Source extract below:

Many of these protocols are documented elsewhere, however this document is with the source code and so hopefully uptodate.
There is also published documentation at the following locations which may lag the code and this document. This document wont reproduce the information in the following locations, but will note differences when they are discovered.
In general a request is processed by the Sling Engine encapsulating the data in Sling API interfaces. See the above locations for more information on how that works.
The default Sling Post servlets support both streamed and non streamed uploads. Non streamed uploads are processed by the Sling Engine request processing mechanisms before the information is passed to the the Servlet. While this is more flexible as the client developer does not have to think about the order of the parameters, it is less efficient as file bodies must be read completely before processing. This leads to more IO. Streaming uploads on the other hand read the request stream as it is send from the client and process it as it is read. This avoids some of the additional IO, but requires more attention to detain by a client developer as the parts of the post must arrive in teh correct order. Streaming is the preference method of upload where large files are involved.
See https://sling.apache.org/documentation/bundles/manipulating-content-the-slingpostservlet-servlets-post.html no known variance from the published documentation.
Note “Chunked” in this context is a special Sling protocol represented in request parameters intended to allow the client to upload chunks of a file to Sling. The protocol protects agains multiple clients perfoming an upload on the same resource, but does not support multiple clients performing chunked uploads at the same time. Multiple requests are used, multiple chunks cannont generally be sent in a single request. See https://cwiki.apache.org/confluence/display/SLING/Chunked+File+Upload+Support.
Chunked uploads are supported by writing the data to special sub nodes of the nt:resource node and when the chunks are complete the subnodes are read back in sequence creating the final binary. If chunks are send in the wrong order, the chunk is rejected.
The definition of the chunknode differs from the published documentation.
// node type to store chunk // offset: offset of chunk in file // jcr:data: binary of chunk [sling:chunk] > nt:hierarchyNode primaryitem jcr:data - sling:offset (long) mandatory - jcr:data (binary) mandatory //----------------------------------------------------------------------------- // Mixin node type to identify that a node has chunks // sling:fileLength : length of complete file // sling:length : cumulative length of all uploaded chunks [sling:chunks] mixin - sling:fileLength (long) - sling:length (long) + * (sling:chunk) multiple
Streamed uploads were implemented under the following issues.
For streaming to work the Sling Engine must not read the parts of the request. This is achieved by appending a request parameter to the URL “uploadmode=stream” or adding a Header “Sling-uploadmode: stream”. When that is done the Sling Engine does not read the request, but provides a Iterator in a request attribute (request-parts-iterator) that will provide each part as it is sent from the client. In this mode the SlingDefaultPost Servlet invokes the StreamedUploadOperation which iterates through the Parts.

End of Source extract.

[What you are asked to do]
Using the text on Sling upload protocols, answer these short questions.
1. Which upload method is preferred where large files are involved?
2. What happens to a chunk if chunks are sent in the wrong order?
3. Which operation does the SlingDefaultPost Servlet invoke to iterate through the Parts?

Study material below:

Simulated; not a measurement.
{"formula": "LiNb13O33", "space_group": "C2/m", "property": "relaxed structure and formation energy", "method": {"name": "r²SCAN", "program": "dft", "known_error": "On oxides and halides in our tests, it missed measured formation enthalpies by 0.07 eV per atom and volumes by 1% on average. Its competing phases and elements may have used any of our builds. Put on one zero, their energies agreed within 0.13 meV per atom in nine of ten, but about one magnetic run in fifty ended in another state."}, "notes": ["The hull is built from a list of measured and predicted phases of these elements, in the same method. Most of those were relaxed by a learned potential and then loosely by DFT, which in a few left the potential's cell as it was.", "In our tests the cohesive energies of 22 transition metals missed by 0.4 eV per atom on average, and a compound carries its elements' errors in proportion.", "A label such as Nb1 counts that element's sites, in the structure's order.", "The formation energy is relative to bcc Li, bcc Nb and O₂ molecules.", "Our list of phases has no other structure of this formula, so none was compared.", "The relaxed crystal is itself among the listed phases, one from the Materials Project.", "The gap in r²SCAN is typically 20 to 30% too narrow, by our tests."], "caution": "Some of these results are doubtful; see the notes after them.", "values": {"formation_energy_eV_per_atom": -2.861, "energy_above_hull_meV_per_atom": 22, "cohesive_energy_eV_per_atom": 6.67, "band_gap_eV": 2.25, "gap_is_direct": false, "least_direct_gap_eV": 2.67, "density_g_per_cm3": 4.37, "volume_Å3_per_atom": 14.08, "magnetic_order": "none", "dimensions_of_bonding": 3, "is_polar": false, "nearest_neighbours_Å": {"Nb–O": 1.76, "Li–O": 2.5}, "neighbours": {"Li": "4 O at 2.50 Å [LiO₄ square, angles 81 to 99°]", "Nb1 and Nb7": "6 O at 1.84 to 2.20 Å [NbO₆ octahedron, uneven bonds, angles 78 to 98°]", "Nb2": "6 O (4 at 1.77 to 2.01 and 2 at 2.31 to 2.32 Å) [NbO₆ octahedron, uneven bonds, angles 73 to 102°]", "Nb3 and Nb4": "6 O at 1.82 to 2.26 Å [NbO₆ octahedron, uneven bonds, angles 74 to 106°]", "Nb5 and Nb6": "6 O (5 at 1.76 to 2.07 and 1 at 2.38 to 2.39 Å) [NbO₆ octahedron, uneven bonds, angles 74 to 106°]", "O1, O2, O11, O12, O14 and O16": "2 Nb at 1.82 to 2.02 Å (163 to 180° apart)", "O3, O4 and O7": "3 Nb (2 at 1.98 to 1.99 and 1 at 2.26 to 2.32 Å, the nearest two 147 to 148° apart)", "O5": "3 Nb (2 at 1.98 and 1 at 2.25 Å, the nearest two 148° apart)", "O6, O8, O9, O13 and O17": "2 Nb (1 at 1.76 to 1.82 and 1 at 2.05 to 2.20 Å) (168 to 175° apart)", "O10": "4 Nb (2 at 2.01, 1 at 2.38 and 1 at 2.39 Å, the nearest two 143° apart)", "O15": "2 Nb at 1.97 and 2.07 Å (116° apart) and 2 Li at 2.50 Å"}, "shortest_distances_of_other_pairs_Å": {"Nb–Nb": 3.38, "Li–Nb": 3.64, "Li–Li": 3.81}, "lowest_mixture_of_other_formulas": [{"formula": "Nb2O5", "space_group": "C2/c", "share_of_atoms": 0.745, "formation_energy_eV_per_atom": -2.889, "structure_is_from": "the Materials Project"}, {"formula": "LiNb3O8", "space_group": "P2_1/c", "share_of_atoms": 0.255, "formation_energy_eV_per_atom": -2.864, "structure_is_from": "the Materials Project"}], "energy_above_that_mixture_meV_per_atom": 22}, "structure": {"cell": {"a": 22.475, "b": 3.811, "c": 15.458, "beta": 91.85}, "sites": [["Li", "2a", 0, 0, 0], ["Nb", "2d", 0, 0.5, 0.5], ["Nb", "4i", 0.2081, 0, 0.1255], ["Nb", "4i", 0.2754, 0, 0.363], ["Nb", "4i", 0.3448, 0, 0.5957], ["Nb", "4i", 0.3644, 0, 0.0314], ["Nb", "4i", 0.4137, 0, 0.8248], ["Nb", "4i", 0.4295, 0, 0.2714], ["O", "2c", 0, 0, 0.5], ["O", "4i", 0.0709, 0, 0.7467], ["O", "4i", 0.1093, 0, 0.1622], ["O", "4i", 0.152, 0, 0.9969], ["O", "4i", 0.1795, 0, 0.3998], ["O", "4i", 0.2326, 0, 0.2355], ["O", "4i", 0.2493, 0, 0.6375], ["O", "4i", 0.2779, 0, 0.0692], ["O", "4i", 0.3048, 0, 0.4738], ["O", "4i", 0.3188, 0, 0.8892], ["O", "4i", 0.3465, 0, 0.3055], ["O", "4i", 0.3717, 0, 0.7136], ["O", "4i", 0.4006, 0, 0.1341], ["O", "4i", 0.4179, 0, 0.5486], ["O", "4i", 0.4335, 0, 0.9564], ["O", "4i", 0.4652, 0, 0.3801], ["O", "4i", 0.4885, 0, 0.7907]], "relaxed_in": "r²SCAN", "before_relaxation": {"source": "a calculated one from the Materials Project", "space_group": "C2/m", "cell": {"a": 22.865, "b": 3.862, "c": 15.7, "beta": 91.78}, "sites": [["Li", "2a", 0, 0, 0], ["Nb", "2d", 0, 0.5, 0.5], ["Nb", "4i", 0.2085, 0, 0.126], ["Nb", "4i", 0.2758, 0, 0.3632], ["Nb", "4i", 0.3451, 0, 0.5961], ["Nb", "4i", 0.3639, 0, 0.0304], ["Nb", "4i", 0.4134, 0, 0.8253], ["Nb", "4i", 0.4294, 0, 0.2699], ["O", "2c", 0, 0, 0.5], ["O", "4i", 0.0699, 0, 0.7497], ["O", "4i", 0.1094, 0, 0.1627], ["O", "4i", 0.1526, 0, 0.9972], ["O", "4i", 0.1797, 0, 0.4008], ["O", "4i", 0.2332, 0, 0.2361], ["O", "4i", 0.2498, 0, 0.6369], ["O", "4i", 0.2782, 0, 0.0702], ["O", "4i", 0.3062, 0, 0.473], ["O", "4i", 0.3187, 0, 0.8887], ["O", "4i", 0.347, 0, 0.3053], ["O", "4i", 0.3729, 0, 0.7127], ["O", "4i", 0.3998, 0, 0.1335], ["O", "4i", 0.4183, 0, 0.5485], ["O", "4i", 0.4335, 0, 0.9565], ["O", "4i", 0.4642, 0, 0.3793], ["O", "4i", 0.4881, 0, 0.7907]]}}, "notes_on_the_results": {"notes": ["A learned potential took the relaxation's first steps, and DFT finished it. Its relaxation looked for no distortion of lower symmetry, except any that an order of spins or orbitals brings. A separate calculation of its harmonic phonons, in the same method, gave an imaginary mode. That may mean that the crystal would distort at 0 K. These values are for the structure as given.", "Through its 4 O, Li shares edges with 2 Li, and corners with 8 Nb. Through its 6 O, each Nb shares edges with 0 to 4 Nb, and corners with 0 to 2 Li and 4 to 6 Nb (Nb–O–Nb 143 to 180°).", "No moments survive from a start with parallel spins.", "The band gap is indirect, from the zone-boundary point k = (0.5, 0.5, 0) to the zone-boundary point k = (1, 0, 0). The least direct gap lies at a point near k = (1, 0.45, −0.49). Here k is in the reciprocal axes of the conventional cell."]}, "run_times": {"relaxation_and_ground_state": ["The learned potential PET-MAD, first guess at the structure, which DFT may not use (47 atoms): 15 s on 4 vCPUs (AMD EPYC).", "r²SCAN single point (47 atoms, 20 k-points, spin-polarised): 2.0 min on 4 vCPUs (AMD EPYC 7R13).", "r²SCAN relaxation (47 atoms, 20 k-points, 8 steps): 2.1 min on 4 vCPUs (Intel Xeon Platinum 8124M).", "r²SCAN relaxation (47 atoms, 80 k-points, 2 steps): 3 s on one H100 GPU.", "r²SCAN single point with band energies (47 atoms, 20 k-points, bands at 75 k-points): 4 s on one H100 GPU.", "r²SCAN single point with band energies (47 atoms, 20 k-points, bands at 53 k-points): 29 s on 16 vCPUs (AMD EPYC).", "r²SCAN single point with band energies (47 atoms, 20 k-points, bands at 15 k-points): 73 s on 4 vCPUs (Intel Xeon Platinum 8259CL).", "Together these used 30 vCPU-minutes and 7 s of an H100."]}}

End of Study material.
Study material below:

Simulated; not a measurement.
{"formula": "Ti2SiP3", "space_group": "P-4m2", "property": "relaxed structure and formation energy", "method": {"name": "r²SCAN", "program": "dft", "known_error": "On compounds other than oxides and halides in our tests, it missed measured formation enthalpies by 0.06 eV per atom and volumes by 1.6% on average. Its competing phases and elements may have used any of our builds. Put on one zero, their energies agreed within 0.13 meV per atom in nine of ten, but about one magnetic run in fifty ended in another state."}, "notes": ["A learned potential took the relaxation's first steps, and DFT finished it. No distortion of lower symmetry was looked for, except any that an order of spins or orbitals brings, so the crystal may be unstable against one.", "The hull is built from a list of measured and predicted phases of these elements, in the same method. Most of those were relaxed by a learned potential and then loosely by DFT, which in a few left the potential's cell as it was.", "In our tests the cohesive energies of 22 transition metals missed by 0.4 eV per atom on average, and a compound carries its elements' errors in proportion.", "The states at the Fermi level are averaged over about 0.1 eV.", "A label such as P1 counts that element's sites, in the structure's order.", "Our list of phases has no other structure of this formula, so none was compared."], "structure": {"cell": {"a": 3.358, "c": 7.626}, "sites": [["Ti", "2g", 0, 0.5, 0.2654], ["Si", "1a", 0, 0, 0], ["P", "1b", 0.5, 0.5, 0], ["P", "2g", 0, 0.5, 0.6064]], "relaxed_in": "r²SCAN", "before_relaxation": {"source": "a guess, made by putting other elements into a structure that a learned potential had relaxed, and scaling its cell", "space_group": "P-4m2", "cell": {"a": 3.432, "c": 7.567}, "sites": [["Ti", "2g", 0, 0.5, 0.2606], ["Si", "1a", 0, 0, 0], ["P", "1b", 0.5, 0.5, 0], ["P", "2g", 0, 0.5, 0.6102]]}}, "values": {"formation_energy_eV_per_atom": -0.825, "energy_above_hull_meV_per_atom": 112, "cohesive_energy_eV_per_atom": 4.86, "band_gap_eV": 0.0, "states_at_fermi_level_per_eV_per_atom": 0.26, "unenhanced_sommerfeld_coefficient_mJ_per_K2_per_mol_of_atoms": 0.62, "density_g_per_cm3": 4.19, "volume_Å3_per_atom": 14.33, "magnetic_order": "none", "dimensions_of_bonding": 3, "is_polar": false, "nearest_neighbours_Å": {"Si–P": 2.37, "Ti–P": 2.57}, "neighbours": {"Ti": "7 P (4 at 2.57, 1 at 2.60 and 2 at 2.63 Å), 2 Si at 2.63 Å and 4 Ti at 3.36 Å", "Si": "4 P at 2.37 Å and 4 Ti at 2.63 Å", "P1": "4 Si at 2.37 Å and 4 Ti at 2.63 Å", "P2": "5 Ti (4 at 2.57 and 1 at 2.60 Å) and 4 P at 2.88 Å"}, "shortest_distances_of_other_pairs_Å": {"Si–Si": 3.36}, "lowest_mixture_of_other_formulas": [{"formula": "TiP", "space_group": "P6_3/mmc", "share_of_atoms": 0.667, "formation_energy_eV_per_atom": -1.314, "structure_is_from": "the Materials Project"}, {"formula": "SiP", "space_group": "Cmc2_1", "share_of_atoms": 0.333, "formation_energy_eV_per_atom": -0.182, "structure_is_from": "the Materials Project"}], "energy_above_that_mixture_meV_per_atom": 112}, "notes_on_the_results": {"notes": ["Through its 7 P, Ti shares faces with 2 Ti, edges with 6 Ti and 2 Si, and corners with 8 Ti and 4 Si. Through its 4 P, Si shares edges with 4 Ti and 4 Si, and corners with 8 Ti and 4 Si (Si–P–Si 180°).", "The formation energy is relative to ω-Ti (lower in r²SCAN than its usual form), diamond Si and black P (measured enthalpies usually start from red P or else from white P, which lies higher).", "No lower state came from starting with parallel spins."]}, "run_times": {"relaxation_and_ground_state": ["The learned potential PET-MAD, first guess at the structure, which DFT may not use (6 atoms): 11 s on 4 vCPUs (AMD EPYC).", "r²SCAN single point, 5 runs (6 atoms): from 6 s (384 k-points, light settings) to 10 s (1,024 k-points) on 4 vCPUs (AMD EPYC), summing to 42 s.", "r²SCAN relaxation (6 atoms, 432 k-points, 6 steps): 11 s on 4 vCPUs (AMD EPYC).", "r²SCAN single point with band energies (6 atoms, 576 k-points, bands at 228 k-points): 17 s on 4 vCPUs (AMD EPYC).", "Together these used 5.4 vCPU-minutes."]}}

End of Study material.
Study material below:

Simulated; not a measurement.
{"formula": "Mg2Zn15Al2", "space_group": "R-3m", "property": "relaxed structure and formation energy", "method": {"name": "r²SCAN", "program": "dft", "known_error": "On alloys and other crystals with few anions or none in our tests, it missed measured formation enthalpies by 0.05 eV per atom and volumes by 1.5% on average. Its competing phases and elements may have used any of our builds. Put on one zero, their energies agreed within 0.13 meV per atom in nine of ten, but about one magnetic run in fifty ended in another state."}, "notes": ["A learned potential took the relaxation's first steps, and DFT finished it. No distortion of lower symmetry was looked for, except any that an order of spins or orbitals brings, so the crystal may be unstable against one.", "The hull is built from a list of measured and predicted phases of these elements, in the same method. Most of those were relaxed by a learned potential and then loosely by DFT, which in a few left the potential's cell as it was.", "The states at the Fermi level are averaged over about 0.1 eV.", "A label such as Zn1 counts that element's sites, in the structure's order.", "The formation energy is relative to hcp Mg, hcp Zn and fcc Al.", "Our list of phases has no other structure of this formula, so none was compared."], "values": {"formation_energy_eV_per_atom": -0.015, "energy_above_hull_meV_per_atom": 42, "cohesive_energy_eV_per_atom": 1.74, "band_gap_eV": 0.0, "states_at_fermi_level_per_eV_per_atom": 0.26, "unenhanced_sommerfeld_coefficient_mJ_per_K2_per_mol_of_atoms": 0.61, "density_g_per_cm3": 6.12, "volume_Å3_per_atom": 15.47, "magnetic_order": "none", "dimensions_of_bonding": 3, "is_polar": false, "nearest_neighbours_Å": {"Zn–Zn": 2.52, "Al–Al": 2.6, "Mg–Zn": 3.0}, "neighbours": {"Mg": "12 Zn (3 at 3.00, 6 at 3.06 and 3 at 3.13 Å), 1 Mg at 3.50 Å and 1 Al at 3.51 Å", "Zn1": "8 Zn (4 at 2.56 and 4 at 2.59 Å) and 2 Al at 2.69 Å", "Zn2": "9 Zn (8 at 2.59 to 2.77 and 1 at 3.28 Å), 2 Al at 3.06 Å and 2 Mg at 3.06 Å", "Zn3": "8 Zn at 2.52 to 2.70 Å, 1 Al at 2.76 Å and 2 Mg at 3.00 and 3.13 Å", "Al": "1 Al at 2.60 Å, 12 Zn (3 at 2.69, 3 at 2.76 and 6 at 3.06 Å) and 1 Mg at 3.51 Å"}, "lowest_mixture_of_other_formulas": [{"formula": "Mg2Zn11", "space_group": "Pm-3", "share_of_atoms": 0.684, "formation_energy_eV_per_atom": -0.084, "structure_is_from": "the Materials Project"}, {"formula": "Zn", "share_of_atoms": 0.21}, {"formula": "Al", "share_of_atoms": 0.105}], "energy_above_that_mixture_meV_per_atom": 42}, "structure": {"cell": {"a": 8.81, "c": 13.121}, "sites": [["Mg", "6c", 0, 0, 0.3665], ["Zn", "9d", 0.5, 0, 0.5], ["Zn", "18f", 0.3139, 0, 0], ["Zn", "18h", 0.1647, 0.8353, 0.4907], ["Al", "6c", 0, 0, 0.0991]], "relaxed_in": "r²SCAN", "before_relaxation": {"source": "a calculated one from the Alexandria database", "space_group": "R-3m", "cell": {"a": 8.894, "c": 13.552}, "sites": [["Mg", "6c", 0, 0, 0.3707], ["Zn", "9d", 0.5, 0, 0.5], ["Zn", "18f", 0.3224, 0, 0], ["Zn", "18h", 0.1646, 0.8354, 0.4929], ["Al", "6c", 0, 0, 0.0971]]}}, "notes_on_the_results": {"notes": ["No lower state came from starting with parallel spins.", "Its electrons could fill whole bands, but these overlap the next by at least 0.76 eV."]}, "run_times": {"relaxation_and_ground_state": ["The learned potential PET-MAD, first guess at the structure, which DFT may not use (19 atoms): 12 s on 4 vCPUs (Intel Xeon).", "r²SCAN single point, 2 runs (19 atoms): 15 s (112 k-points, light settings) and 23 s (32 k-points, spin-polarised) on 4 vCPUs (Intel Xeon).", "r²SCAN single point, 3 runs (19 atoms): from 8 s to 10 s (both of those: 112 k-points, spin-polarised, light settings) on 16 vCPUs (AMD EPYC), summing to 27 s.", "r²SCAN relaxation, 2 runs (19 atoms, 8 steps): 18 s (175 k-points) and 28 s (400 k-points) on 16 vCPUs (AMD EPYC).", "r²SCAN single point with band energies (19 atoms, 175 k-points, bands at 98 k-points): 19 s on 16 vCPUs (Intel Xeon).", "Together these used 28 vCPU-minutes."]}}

End of Study material.

[Answer section]
1. Streaming.
2. It is rejected.
3. The StreamedUploadOperation.